While the first goal is seemingly out of reach until the federally-mandated minimum wage bumps up a bit, the latter goal may have gotten some legs over the weekend in Chicago.

In an expo center in the westside suburbs, over 1,200 people from around the country spent two days shaking hands, trading business cards, and listening to rallying cries and instructional speeches at the first ever labor convention for fast food workers.

The keynote address was given by Mary Kay Henry, the president of the Service Employees International Union. (The S.E.I.U., with over two million members, is the second largest union in the country.) And she wasn't pulling any punches:

"A selfish few at the top are using their power to hold down wages, no matter how much that hurts families and communities across the country."

The enthusiasm at the rally, as well as simply the numbers present, give off the impression that this event wasn't just some one-time thing. Instead, maybe it was the birth of a union.

The efforts to form a fast food workers union have long been thwarted for a variety of reasons. Trying to organize that massive a number of people (over 3.5 million workers in 2013) who work for hundreds of different companies is a logistical challenge. But a bigger hurdle is the emotional component of trying to get workers to take on the people who are signing their paychecks. Most workers feel as though they can be fired at any time for showing resistance to their company:

"When I first heard about it, I'm not gonna lie, I was kind of skeptical.

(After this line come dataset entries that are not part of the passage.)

Relaxed structures: Cmcm ScSi(001) on P4/mmm Ca3BN3(110)

4 cells of ScSi(001) on 2 of Ca3BN3(110), with [100] along [001]; the film is strained by +1.6% and +1.4% in the plane and −0.6% along its normal. The learned potential PET-MAD placed the film on the substrate, for up to three pairs of terminations. DFT then relaxed up to 6 Å on each side of the interface, with the rest of the substrate held and the rest of the film rigid, and the same atoms of each slab alone.

The interface (18 B, 54 Ca, 54 N, 28 Sc and 28 Si atoms), relaxed in r2SCAN+rVV10:
182
Lattice="0 8.0988 0 -10.0255 0 0 0 0 48" pbc="T T F"
Ca -7.517 2.194 7.24
Ca -2.505 2.194 7.24
B -5.013 4.04 7.248
B 0 4.04 7.248
Ca -7.517 5.897 7.241
Ca -2.504 5.897 7.241
N -5.018 2.688 7.296
N -0.005 2.688 7.296
N -10.022 5.391 7.304
N -5.009 5.391 7.304
Ca -10.022 8.097 7.378
N -7.522 8.093 7.351
Ca -5.01 8.097 7.378
N -2.51 8.093 7.351
Ca -5.013 2.271 9.752
Ca 0 2.271 9.752
N -7.522 2.705 9.762
N -2.509 2.705 9.762
B -7.518 4.05 9.756
B -2.506 4.05 9.756
N -7.517 5.395 9.766
N -2.504 5.395 9.766
Ca -10.024 5.825 9.754
Ca -5.011 5.825 9.754
Ca -7.519 8.096 9.798
N -5.013 8.097 9.764
Ca -2.506 8.096 9.798
N 0 8.097 9.764
N -7.519 0 12.263
Ca -5.013 0 12.263
N -2.506 0 12.263
Ca 0 0 12.263
Ca -7.519 2.25 12.263
Ca -2.506 2.25 12.263
N -5.013 2.703 12.263
N 0 2.703 12.263
B -5.013 4.049 12.263
B 0 4.049 12.263
N -5.013 5.396 12.263
N 0 5.396 12.263
Ca -7.519 5.848 12.263
Ca -2.506 5.848 12.263
Ca -7.519 0 14.769
N -5.013 0 14.769
Ca -2.506 0 14.769
N 0 0 14.769
Ca -5.013 2.25 14.769
Ca 0 2.25 14.769
N -7.519 2.703 14.769
N -2.506 2.703 14.769
B -7.519 4.049 14.769
B -2.506 4.049 14.769
N -7.519 5.396 14.769
N -2.506 5.396 14.769
Ca -5.013 5.848 14.769
Ca 0 5.848 14.769
N -7.519 0 17.276
Ca -5.013 0 17.276
N -2.506 0 17.276
Ca 0 0 17.276
Ca -7.519 2.25 17.276
Ca -2.506 2.25 17.276
N -5.013 2.703 17.276
N 0 2.703 17.276
B -5.013 4.049 17.276
B 0 4.049 17.276
N -5.013 5.396 17.276
N 0 5.396 17.276
Ca -7.519 5.848 17.276
Ca -2.506 5.848 17.276
Ca -7.519 0 19.782
N -5.013 0 19.782
Ca -2.506 0 19.782
N 0 0 19.782
Ca -5.013 2.25 19.782
Ca 0 2.25 19.782
N -7.519 2.703 19.782
N -2.506 2.703 19.782
B -7.519 4.049 19.782
B -2.506 4.049 19.782
N -7.519 5.396 19.782
N -2.506 5.396 19.782
Ca -5.013 5.848 19.782
Ca 0 5.848 19.782
N -7.519 0 22.288
Ca -5.013 0 22.288
N -2.506 0 22.288
Ca 0 0 22.288
Ca -7.519 2.25 22.288
Ca -2.506 2.25 22.288
N -5.013 2.703 22.288
N 0 2.703 22.288
B -5.013 4.049 22.288
B 0 4.049 22.288
N -5.013 5.396 22.288
N 0 5.396 22.288
Ca -7.519 5.848 22.288
Ca -2.506 5.848 22.288
Ca -5.016 2.282 24.737
N -7.573 2.693 24.746
B -7.564 4.04 24.738
N -7.568 5.387 24.733
Ca -5.01 5.819 24.719
N -4.929 0.004 24.757
N -2.512 2.695 24.796
B -2.51 4.045 24.797
N -2.507 5.395 24.782
Ca -7.518 8.098 24.763
Ca -2.471 8.096 24.754
Ca -0.043 2.268 24.888
Ca -0.041 5.816 24.878
N -10.003 8.091 24.954
Ca -4.915 8.076 27.049
N -5.097 2.718 27.089
B -5.06 4.065 27.086
N -5.07 5.411 27.053
Ca -7.51 2.255 27.237
Ca -7.499 5.812 27.214
Ca -2.685 2.306 27.419
N -0.118 2.66 27.418
N -0.117 5.393 27.408
Ca -2.671 5.762 27.414
Ca -9.951 8.082 27.392
N -7.223 8.081 27.374
B -0.158 4.027 27.524
N -2.447 8.084 27.588
Sc -6.606 8.063 29.427
Si -2.852 8.073 29.38
Sc -0.547 2.247 29.804
Si -2.768 4.021 29.763
Sc -0.54 5.79 29.81
Sc -5.696 3.987 29.864
Si -7.905 2.171 30.006
Si -7.889 5.824 29.984
Si -1.259 8.064 31.342
Sc -3.456 1.946 31.455
Sc -3.456 6.081 31.454
Si -6.28 1.947 31.635
Si -6.282 6.063 31.628
Si -1.314 4.015 31.657
Sc -8.576 8.051 31.698
Sc -8.547 4.008 31.813
Si -2.926 8.058 33.334
Sc -0.708 1.952 33.398
Sc -5.701 4.011 33.441
Si -2.935 4.006 33.432
Sc -0.708 6.073 33.398
Si -7.895 1.965 33.496
Si -7.895 6.041 33.495
Sc -5.701 8.058 33.455
Si -6.279 1.996 35.267
Sc -3.482 1.973 35.266
Sc -8.495 3.998 35.266
Si -1.266 4.02 35.267
Si -6.279 6.045 35.267
Sc -3.482 6.023 35.266
Sc -8.495 8.047 35.266
Si -1.266 8.07 35.267
Si -7.873 1.982 37.071
Sc -0.653 1.989 37.069
Sc -5.665 4.013 37.069
Si -2.86 4.006 37.071
Si -7.873 6.031 37.071
Sc -0.653 6.038 37.069
Sc -5.665 8.063 37.069
Si -2.86 8.056 37.071
Si -6.272 1.989 38.887
Sc -3.446 1.984 38.928
Sc -8.459 4.009 38.928
Si -1.26 4.014 38.887
Si -6.272 6.039 38.887
Sc -3.446 6.033 38.928
Sc -8.459 8.058 38.928
Si -1.26 8.063 38.887
Sc -0.722 1.988 40.65
Sc -5.734 4.013 40.65
Sc -0.722 6.037 40.65
Sc -5.734 8.062 40.65
Si -7.687 1.986 40.789
Si -2.675 4.011 40.789
Si -7.687 6.036 40.789
Si -2.675 8.061 40.789

The strained slab of Cmcm ScSi(001) alone (28 Sc and 28 Si atoms), relaxed in r2SCAN+rVV10:
56
Lattice="0 8.0988 0 -10.0255 0 0 0 0 25.6" pbc="T T F"
Si -7.705 1.977 7.209
Si -2.693 4.002 7.209
Si -7.705 6.027 7.209
Si -2.693 8.051 7.209
Sc -0.744 1.977 7.362
Sc -5.757 4.002 7.362
Sc -0.744 6.026 7.362
Sc -5.757 8.051 7.362
Si -6.32 1.978 9.125
Sc -3.47 1.976 9.095
Sc -8.482 4.001 9.095
Si -1.307 4.002 9.125
Si -6.32 6.027 9.125
Sc -3.47 6.025 9.095
Sc -8.482 8.05 9.095
Si -1.307 8.052 9.125
Si -7.916 1.973 10.975
Sc -0.691 1.979 10.958
Sc -5.704 4.004 10.958
Si -2.903 3.998 10.975
Si -7.916 6.022 10.975
Sc -0.691 6.029 10.958
Si -2.903 8.047 10.975
Sc -5.704 8.053 10.958
Si -6.29 1.988 12.802
Sc -3.493 1.966 12.802
Sc -8.505 3.991 12.802
Si -1.277 4.013 12.802
Si -6.29 6.038 12.802
Sc -3.493 6.016 12.802
Sc -8.505 8.04 12.802
Si -1.277 8.062 12.802
Si -7.884 1.975 14.606
Sc -0.663 1.981 14.605
Sc -5.676 4.006 14.605
Si -2.871 3.999 14.606
Si -7.884 6.024 14.606
Sc -0.663 6.031 14.605
Si -2.871 8.049 14.606
Sc -5.676 8.055 14.605
Si -6.283 1.982 16.422
Si -1.27 4.007 16.422
Si -6.283 6.032 16.422
Si -1.27 8.056 16.422
Sc -3.457 1.977 16.463
Sc -8.47 4.002 16.463
Sc -3.457 6.026 16.463
Sc -8.47 8.051 16.463
Sc -0.732 1.981 18.186
Sc -5.745 4.006 18.186
Sc -0.732 6.03 18.186
Sc -5.745 8.055 18.186
Si -7.698 1.979 18.325
Si -2.685 4.004 18.325
Si -7.698 6.029 18.325
Si -2.685 8.053 18.325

I was thinking, 'I'm gonna lose my job, I'm gonna get in trouble,'" Douglesha Nicholson, a 23-year-old Pizza Hut worker from Kansas City, told VICE News. But after the first strike, she was sold.

This rally, then, was a way to spread information about how to go about organizing, as well as showing the strength of solidarity. And on the Tuesday following the rally, the ability to form a union got another huge boost.

The National Labor Relations Board ruled that McDonald's could be found liable for labor and wage violations after they were found guilty for firing and threatening workers involved in "pro-labor activities." Due to that ruling, McDonald's will be deemed a "joint employer," despite the fact that 90 perfect of its businesses are technically franchise operations. It's complex legalese, but essentially it means that if McDonald's is deemed a joint employer, employees of that company can more freely band together and unionize without fear of repurcussions:

Some legal experts described it as a far-reaching move that could signal the labor board's willingness to hold many other companies to the same standard of "joint employer," making businesses that use subcontractors or temp agencies at least partly liable in cases of overtime, wage or union-organizing violations.

And as goes McDonald's, so goes the rest of the industry.

Now, the ruling still has quite a ways to go before becoming official, as McDonald's has vowed to take if all the way up the ladder to the Supreme Court. (The Golden Arches has a long history of fighting tooth-and-nail against unionizing.) But if the ruling sticks, this could be the week that plants the seeds of the country's first fast food labor union.